§ Excerpted text
%%
January 02, 2014

Bashing on with obsolescence



I have sometimes made the case that outdated senior ex-sailors  in regulatory bodies, or those that have no seafaring background, should be required to sail on modern merchant ships every once in a while. That too many who pontificate, resolve, enact and audit on matters that affect the lives of everybody at sea do so without a clue of what it all translates to on the ground. I believe this outdated disconnect, and the fact that administrators- not up to date seamen and seawomen- make most major regulatory decisions is the reason why the IMO and national regulatory bodies like the Indian Directorate General of Shipping are so spectacularly ineffective. 

I now add another category of ex-sailors that should be required to sail periodically- all those in the education and training space.
%%
§ Directions
Drawing on the text about obsolescence among ex-sailors, explain in one to three sentences why the writer believes that the IMO and national regulatory bodies are "so spectacularly ineffective".

§ Given information
%%
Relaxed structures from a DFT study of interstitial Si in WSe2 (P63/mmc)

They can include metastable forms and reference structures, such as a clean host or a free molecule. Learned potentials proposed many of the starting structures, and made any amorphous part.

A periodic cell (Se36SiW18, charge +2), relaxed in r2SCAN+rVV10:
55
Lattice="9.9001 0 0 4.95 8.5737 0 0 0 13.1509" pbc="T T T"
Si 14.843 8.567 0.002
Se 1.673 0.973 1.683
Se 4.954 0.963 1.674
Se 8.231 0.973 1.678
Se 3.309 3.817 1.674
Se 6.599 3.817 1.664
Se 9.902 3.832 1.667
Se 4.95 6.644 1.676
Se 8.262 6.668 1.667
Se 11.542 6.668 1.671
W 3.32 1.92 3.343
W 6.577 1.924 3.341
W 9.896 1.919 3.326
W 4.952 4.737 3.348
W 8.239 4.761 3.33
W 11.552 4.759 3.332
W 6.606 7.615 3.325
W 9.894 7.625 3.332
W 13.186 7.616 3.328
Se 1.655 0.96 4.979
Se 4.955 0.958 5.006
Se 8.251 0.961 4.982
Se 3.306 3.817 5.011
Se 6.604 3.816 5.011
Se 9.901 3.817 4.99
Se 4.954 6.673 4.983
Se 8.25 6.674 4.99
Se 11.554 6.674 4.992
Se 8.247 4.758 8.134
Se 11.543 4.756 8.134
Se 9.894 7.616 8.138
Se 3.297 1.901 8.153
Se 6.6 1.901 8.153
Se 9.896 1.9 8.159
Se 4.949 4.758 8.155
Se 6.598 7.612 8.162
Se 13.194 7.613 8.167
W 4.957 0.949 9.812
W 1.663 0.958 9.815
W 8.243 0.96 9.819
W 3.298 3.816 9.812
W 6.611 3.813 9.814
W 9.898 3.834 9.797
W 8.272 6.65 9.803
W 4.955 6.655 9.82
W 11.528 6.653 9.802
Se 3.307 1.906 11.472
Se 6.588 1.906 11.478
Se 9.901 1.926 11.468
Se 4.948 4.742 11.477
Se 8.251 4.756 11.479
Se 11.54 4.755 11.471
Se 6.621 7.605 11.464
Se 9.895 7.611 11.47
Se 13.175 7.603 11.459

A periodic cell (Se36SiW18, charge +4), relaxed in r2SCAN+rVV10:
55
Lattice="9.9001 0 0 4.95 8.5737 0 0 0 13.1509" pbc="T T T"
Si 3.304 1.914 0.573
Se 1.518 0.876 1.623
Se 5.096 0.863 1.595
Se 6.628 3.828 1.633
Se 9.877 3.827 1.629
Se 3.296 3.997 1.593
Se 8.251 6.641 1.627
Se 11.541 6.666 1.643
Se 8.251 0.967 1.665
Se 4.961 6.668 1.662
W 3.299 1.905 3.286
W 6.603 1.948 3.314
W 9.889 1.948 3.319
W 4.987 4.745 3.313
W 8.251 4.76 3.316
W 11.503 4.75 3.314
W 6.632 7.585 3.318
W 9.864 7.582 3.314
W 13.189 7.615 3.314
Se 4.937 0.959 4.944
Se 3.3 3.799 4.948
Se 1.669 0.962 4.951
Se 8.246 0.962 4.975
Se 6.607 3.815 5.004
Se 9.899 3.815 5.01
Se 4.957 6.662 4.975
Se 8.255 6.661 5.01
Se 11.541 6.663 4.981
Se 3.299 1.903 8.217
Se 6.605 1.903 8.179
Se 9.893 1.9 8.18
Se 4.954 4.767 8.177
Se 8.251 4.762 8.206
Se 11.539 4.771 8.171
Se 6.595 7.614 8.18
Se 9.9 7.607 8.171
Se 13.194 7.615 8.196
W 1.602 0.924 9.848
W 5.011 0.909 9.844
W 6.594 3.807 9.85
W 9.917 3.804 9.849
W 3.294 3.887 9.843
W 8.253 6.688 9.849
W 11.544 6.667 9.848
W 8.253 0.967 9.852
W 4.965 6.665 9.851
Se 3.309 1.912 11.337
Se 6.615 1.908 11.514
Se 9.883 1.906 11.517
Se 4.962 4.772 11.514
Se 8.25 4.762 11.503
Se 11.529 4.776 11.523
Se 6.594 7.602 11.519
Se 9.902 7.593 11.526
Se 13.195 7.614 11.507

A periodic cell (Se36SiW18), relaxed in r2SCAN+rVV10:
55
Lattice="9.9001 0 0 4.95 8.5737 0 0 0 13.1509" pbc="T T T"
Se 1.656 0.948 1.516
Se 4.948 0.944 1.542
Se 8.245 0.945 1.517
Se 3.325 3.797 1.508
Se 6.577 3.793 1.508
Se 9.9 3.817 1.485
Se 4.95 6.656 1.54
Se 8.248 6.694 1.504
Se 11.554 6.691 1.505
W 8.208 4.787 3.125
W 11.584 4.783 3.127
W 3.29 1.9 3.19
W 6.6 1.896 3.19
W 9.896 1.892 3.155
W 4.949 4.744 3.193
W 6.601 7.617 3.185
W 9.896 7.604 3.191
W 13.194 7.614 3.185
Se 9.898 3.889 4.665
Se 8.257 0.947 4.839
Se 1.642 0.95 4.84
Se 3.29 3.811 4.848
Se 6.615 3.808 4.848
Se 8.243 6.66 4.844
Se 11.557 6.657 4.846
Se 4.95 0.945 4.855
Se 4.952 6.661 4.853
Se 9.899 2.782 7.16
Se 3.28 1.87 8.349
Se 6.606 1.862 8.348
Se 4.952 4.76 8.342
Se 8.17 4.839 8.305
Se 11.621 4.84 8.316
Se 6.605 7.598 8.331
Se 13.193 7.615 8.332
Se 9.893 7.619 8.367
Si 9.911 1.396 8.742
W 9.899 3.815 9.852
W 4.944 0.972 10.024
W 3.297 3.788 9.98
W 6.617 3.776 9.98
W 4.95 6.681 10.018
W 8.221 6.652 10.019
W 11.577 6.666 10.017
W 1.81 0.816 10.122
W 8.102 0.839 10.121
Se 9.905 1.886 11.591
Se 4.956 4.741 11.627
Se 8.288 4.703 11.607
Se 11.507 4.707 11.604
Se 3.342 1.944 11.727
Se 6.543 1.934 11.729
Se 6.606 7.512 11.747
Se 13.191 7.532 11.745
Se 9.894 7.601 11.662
%%
§ Result below
The writer attributes this ineffectiveness to an outdated disconnect: too many of those who pontificate, resolve, enact and audit on matters affecting the lives of everybody at sea have no clue of what it all translates to on the ground. The writer also attributes it to the fact that most major regulatory decisions are made by administrators rather than by up-to-date seamen and seawomen.